* Exercise brief: The answer must match the listing exactly, with every line written out again.

* Dataset content:
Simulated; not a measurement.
{"formula": "Ba7PtAu3", "space_group": "Cm", "property": "electric field gradients and quadrupole couplings", "method": {"name": "r²SCAN", "program": "our DFT code", "known_error": "In our tests on 74 crystals, 83 quadrupole couplings of various elements lay typically 10% from the measured ones, and within 25% four times in five, though small ones can be far off."}, "notes": ["The gradients are for atoms at rest. Vzz is the tensor's principal value of largest size. A coupling is the size of eQVzz/h, for the isotope's tabulated quadrupole moment Q (Stone, IAEA, INDC(NDS)-0833, 2021). A site's number counts its element's sites in the structure's order. The gradients are calculated with harder PAW data than usual, which can change the gradients at elements other than Au by about a tenth.", "Spin–orbit coupling is left out, which can move the gradients at and beside Pt and Au. In our tests it moved some heavy elements' by next to nothing, and Bi's in Bi₂Se₃ by over half.", "The gradient at Pt is what is left of large parts that cancel. In our repeats of gradients over 0.3 × 10²¹ V/m² that passed our other checks, our DFT code's and VASP's sizes differed by over a quarter at 3 of 36 sites of Pd and 12 of 55 of Pt."], "caution": "Some of these results are doubtful; see the notes after them.", "values": {"sites": {"Ba1": {"Vzz_1e21_V_per_m2": 5.96, "asymmetry": 0.45, "isotope": "137Ba", "quadrupole_coupling_size_MHz": 34.0, "highest_NQR_line_MHz": 17.6}, "Ba2": {"Vzz_1e21_V_per_m2": -3.72, "asymmetry": 0.79, "isotope": "137Ba", "quadrupole_coupling_size_MHz": 21.2, "highest_NQR_line_MHz": 11.7}, "Ba3": {"Vzz_1e21_V_per_m2": -4.26, "asymmetry": 0.17, "isotope": "137Ba", "quadrupole_coupling_size_MHz": 24.3, "highest_NQR_line_MHz": 12.2}, "Ba4": {"Vzz_1e21_V_per_m2": 11.9, "asymmetry": 0.22, "isotope": "137Ba", "quadrupole_coupling_size_MHz": 67.9, "highest_NQR_line_MHz": 34.2}, "Ba5": {"Vzz_1e21_V_per_m2": 5.04, "asymmetry": 0.42, "isotope": "137Ba", "quadrupole_coupling_size_MHz": 28.8, "highest_NQR_line_MHz": 14.8}}}, "structure": {"cell": {"a": 9.963, "b": 12.283, "c": 8.081, "beta": 114.29}, "sites": [["Ba", "2a", 0, 0, 0], ["Ba", "2a", 0.1792, 0, 0.6164], ["Ba", "2a", 0.5094, 0, 0.1476], ["Ba", "4b", 0.0984, 0.3379, 0.6715], ["Ba", "4b", 0.2693, 0.2543, 0.2305], ["Pt", "2a", 0.3352, 0, 0.3703], ["Au", "2a", 0.8173, 0, 0.5268], ["Au", "4b", 0.4163, 0.2271, 0.9279]], "relaxed_in": "r²SCAN", "starting_structure": "a calculated one from the Alexandria database"}, "ground_state": {"method": "r²SCAN", "program": "our DFT code", "energy_above_hull_meV_per_atom": 66, "magnetic_order": "none"}, "notes_on_the_results": {"notes": ["By Löwdin's projections, Au1's d orbitals hold 9.74 electrons, and dxy + dx²−y² − (dxz + dyz)/2 − dz² is +0.02, with z along the axis of Vzz; Au2's d orbitals hold 9.70 electrons, and dxy + dx²−y² − (dxz + dyz)/2 − dz² is +0.02, with z along the axis of Vzz. These counts move charge from anions to cations, so they compare only between sites with like neighbours, and to about 0.03 electron. A positive imbalance makes Vzz more positive, but uneven p orbitals, which aren't counted, often outweigh it.", "At Ba1, Ba2, Ba3, Ba4, Ba5 and Pt, a coarser mesh of k-points may change the gradient by up to a quarter, or by 0.04 × 10²¹ V/m² where it is small.", "Where the asymmetry is near 1, Vzz's sign and axis say little."]}, "run_times": {"this_property": ["Our DFT code, r²SCAN single point with electric field gradients, 2 runs (11 atoms, 800 eV cutoff): 66 s (192 k-points) and 2.8 min (490 k-points) on 16 vCPUs (AMD EPYC).", "Our DFT code, r²SCAN single point (11 atoms, 192 k-points): 31 s on 16 vCPUs (AMD EPYC).", "Together these used 71 vCPU-minutes."]}}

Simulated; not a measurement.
{"formula": "KCu4AsS4", "space_group": "P2_1", "property": "the band gap in LAK, TASK, mTASK or HLE17, semilocal stand-ins for a hybrid", "method": {"name": "a meta-GGA made for gaps, starting from the crystal as relaxed in r²SCAN", "program": "VASP 6.6.1", "settings": {"functional": "HLE17"}, "run_in": "HLE17", "in_general": "Each meta-GGA is self-consistent on the ground state's structure and magnetic order, without spin–orbit coupling. Against measured gaps, our mean signed errors for s–p semiconductors and for insulators over 4.5 eV were: TASK +0.1 and −0.5 eV, mTASK +0.4 and +0.5, LAK −0.2 and −2.4, HLE17 −0.3 and −1.7, and r²SCAN −0.6 and −2.5. All were low for oxides with empty d shells, and TASK averaged −0.7 in oxides and fluorides. VASP gives the levels, and our own scripts find the band edges. Any check in GPAW calls Libxc through a wrapper of our own for LAK and HLE17, and makes some of its PAW files afresh.", "caveats": ["HLE17's authors scaled its exchange and correlation empirically, partly to match semiconductors' measured band gaps, and this crystal may have been among those used."]}, "structure": {"cell": {"a": 6.498, "b": 6.388, "c": 9.571, "beta": 102.97}, "sites": [["K", "2a", 0.1749, 0, 0.1363], ["Cu", "2a", 0.1347, 0.4907, 0.3889], ["Cu", "2a", 0.2065, 0.143, 0.5462], ["Cu", "2a", 0.4242, 0.1156, 0.8739], ["Cu", "2a", 0.48, 0.8543, 0.514], ["As", "2a", 0.3014, 0.6392, 0.7474], ["S", "2a", 0.0375, 0.4421, 0.6017], ["S", "2a", 0.1138, 0.9059, 0.8082], ["S", "2a", 0.3438, 0.4379, 0.9481], ["S", "2a", 0.4391, 0.622, 0.341]], "relaxed_in": "r²SCAN", "starting_structure": "a measured one from the Crystallography Open Database"}, "values": {"band_gap_in_HLE17_in_eV": 1.81, "excess_of_the_least_direct_gap_over_the_band_gap_in_HLE17_in_eV": 0.09}, "notes_on_the_results": {"notes": ["Band gap in HLE17, by VASP, on the structure that r²SCAN gave: 1.81 eV, indirect, from Γ to the zone-boundary point k = (0, 0, 0.5). The least direct gap is 1.90 eV, at the zone-boundary point k = (0, 0, 0.5). Here k is in the reciprocal axes of the conventional cell.", "Band gap in r²SCAN itself, by our DFT code in the ground state: 1.43 eV, indirect, from a point near k = (0.15, 0, −0.1) to the zone-boundary point k = (0, 0, 0.5)."]}, "run_times": {"this_calculation": ["VASP, HLE17 ground state and band-edge search (20 atoms, 24 k-points): 28 min on 16 vCPUs (AMD EPYC)."]}}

* Task response:
Simulated; not a measurement.
{"formula": "Ba7PtAu3", "space_group": "Cm", "property": "electric field gradients and quadrupole couplings", "method": {"name": "r²SCAN", "program": "our DFT code", "known_error": "In our tests on 74 crystals, 83 quadrupole couplings of various elements lay typically 10% from the measured ones, and within 25% four times in five, though small ones can be far off."}, "notes": ["The gradients are for atoms at rest. Vzz is the tensor's principal value of largest size. A coupling is the size of eQVzz/h, for the isotope's tabulated quadrupole moment Q (Stone, IAEA, INDC(NDS)-0833, 2021). A site's number counts its element's sites in the structure's order. The gradients are calculated with harder PAW data than usual, which can change the gradients at elements other than Au by about a tenth.", "Spin–orbit coupling is left out, which can move the gradients at and beside Pt and Au. In our tests it moved some heavy elements' by next to nothing, and Bi's in Bi₂Se₃ by over half.", "The gradient at Pt is what is left of large parts that cancel. In our repeats of gradients over 0.3 × 10²¹ V/m² that passed our other checks, our DFT code's and VASP's sizes differed by over a quarter at 3 of 36 sites of Pd and 12 of 55 of Pt."], "caution": "Some of these results are doubtful; see the notes after them.", "values": {"sites": {"Ba1": {"Vzz_1e21_V_per_m2": 5.96, "asymmetry": 0.45, "isotope": "137Ba", "quadrupole_coupling_size_MHz": 34.0, "highest_NQR_line_MHz": 17.6}, "Ba2": {"Vzz_1e21_V_per_m2": -3.72, "asymmetry": 0.79, "isotope": "137Ba", "quadrupole_coupling_size_MHz": 21.2, "highest_NQR_line_MHz": 11.7}, "Ba3": {"Vzz_1e21_V_per_m2": -4.26, "asymmetry": 0.17, "isotope": "137Ba", "quadrupole_coupling_size_MHz": 24.3, "highest_NQR_line_MHz": 12.2}, "Ba4": {"Vzz_1e21_V_per_m2": 11.9, "asymmetry": 0.22, "isotope": "137Ba", "quadrupole_coupling_size_MHz": 67.9, "highest_NQR_line_MHz": 34.2}, "Ba5": {"Vzz_1e21_V_per_m2": 5.04, "asymmetry": 0.42, "isotope": "137Ba", "quadrupole_coupling_size_MHz": 28.8, "highest_NQR_line_MHz": 14.8}}}, "structure": {"cell": {"a": 9.963, "b": 12.283, "c": 8.081, "beta": 114.29}, "sites": [["Ba", "2a", 0, 0, 0], ["Ba", "2a", 0.1792, 0, 0.6164], ["Ba", "2a", 0.5094, 0, 0.1476], ["Ba", "4b", 0.0984, 0.3379, 0.6715], ["Ba", "4b", 0.2693, 0.2543, 0.2305], ["Pt", "2a", 0.3352, 0, 0.3703], ["Au", "2a", 0.8173, 0, 0.5268], ["Au", "4b", 0.4163, 0.2271, 0.9279]], "relaxed_in": "r²SCAN", "starting_structure": "a calculated one from the Alexandria database"}, "ground_state": {"method": "r²SCAN", "program": "our DFT code", "energy_above_hull_meV_per_atom": 66, "magnetic_order": "none"}, "notes_on_the_results": {"notes": ["By Löwdin's projections, Au1's d orbitals hold 9.74 electrons, and dxy + dx²−y² − (dxz + dyz)/2 − dz² is +0.02, with z along the axis of Vzz; Au2's d orbitals hold 9.70 electrons, and dxy + dx²−y² − (dxz + dyz)/2 − dz² is +0.02, with z along the axis of Vzz. These counts move charge from anions to cations, so they compare only between sites with like neighbours, and to about 0.03 electron. A positive imbalance makes Vzz more positive, but uneven p orbitals, which aren't counted, often outweigh it.", "At Ba1, Ba2, Ba3, Ba4, Ba5 and Pt, a coarser mesh of k-points may change the gradient by up to a quarter, or by 0.04 × 10²¹ V/m² where it is small.", "Where the asymmetry is near 1, Vzz's sign and axis say little."]}, "run_times": {"this_property": ["Our DFT code, r²SCAN single point with electric field gradients, 2 runs (11 atoms, 800 eV cutoff): 66 s (192 k-points) and 2.8 min (490 k-points) on 16 vCPUs (AMD EPYC).", "Our DFT code, r²SCAN single point (11 atoms, 192 k-points): 31 s on 16 vCPUs (AMD EPYC).", "Together these used 71 vCPU-minutes."]}}

Simulated; not a measurement.
{"formula": "KCu4AsS4", "space_group": "P2_1", "property": "the band gap in LAK, TASK, mTASK or HLE17, semilocal stand-ins for a hybrid", "method": {"name": "a meta-GGA made for gaps, starting from the crystal as relaxed in r²SCAN", "program": "VASP 6.6.1", "settings": {"functional": "HLE17"}, "run_in": "HLE17", "in_general": "Each meta-GGA is self-consistent on the ground state's structure and magnetic order, without spin–orbit coupling. Against measured gaps, our mean signed errors for s–p semiconductors and for insulators over 4.5 eV were: TASK +0.1 and −0.5 eV, mTASK +0.4 and +0.5, LAK −0.2 and −2.4, HLE17 −0.3 and −1.7, and r²SCAN −0.6 and −2.5. All were low for oxides with empty d shells, and TASK averaged −0.7 in oxides and fluorides. VASP gives the levels, and our own scripts find the band edges. Any check in GPAW calls Libxc through a wrapper of our own for LAK and HLE17, and makes some of its PAW files afresh.", "caveats": ["HLE17's authors scaled its exchange and correlation empirically, partly to match semiconductors' measured band gaps, and this crystal may have been among those used."]}, "structure": {"cell": {"a": 6.498, "b": 6.388, "c": 9.571, "beta": 102.97}, "sites": [["K", "2a", 0.1749, 0, 0.1363], ["Cu", "2a", 0.1347, 0.4907, 0.3889], ["Cu", "2a", 0.2065, 0.143, 0.5462], ["Cu", "2a", 0.4242, 0.1156, 0.8739], ["Cu", "2a", 0.48, 0.8543, 0.514], ["As", "2a", 0.3014, 0.6392, 0.7474], ["S", "2a", 0.0375, 0.4421, 0.6017], ["S", "2a", 0.1138, 0.9059, 0.8082], ["S", "2a", 0.3438, 0.4379, 0.9481], ["S", "2a", 0.4391, 0.622, 0.341]], "relaxed_in": "r²SCAN", "starting_structure": "a measured one from the Crystallography Open Database"}, "values": {"band_gap_in_HLE17_in_eV": 1.81, "excess_of_the_least_direct_gap_over_the_band_gap_in_HLE17_in_eV": 0.09}, "notes_on_the_results": {"notes": ["Band gap in HLE17, by VASP, on the structure that r²SCAN gave: 1.81 eV, indirect, from Γ to the zone-boundary point k = (0, 0, 0.5). The least direct gap is 1.90 eV, at the zone-boundary point k = (0, 0, 0.5). Here k is in the reciprocal axes of the conventional cell.", "Band gap in r²SCAN itself, by our DFT code in the ground state: 1.43 eV, indirect, from a point near k = (0.15, 0, −0.1) to the zone-boundary point k = (0, 0, 0.5)."]}, "run_times": {"this_calculation": ["VASP, HLE17 ground state and band-edge search (20 atoms, 24 k-points): 28 min on 16 vCPUs (AMD EPYC)."]}}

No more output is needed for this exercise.